Among Sanders’ arguments against them is that they have “forced” teachers to teach to the test; they keep students from a “holistic educational experience and the joys of learning” by investing too much class time in test preparation; and they have contributed to the perception that America’s public schools are failing.
Like a lot of what the avowed socialist says, this is a bunch of nonsense.
Nothing is forcing teachers to teach to the test. Where that is happening — and admittedly it is happening — is where the schools are so weak that the administrators don’t trust the teachers, if left to their own devices, to spend enough time imparting the basic skills and subject knowledge these tests are designed to confirm. Thus, the schools try to game the system by spending an exorbitant amount of time and resources on test preparation.
The tests aren’t creating that. The schools’ lack of confidence in their teaching prowess is.

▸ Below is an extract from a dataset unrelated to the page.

rev-vdW-DF2 gives RuH2(PF3)4 adsorbed on Ru(0001) already carrying 5.7 CO adsorbates per square nanometre (cell cross-section 1.59 nm^2) (remark: it may split as it lands) a shortest bond from adsorbate Ru to surface Ru of 2.83 Å, a shortest bond from adsorbate P to surface Ru of 2.28 Å, a shortest bond from adsorbate F to surface Ru of 2.21 Å, a shortest bond from adsorbate H to surface Ru of 1.80 Å, a longest Ru-P bond length within the adsorbate of 2.54 Å and a longest F-P bond length within the adsorbate of 1.74 Å.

It’s the same thing with the joy of learning. Where education has become joyless, it’s not because of tests. It’s because of a shortage of competent, inspiring, driven educators — or of administrators who understand where they should be spending their limited financial resources.
If schools wanted to spend less money on test prep and more on arts and music education, there is nothing to prevent them from doing so — other than their leaders.
As for standardized testing giving U.S. public education an undeservedly bad rap, the truth is that standardized testing has exposed one of our nation’s glaring shortcomings.
Our education system lags behind most developed nations in terms of how much knowledge it imparts and what it expects from students. For decades, objective comparisons of the academic achievement of U.S. students in elementary and secondary schools have consistently shown our nation lagging.
We’ve been able to get away with it by catching up through superior colleges and universities, but those are increasingly being watered down by the egalitarian but flawed ideology that maintains everyone should go to college and is entitled to a passing grade.
Sanders’ answer to what ails American education is to throw money at it. Pay teachers everywhere a starting salary of $60,000 a year, regardless of the differences in cost of living. Make college tuition-free. Provide all students, regardless of how much their parents earn, with free meals because we don’t want to stigmatize poor children by only giving them the charity.
And all of this, says Sanders, will produce the best public schools and teachers in the world. How would he know that’s true without the objective gauge provided by the standardized tests he wants to abolish? Apparently he’d just tell us it’s so.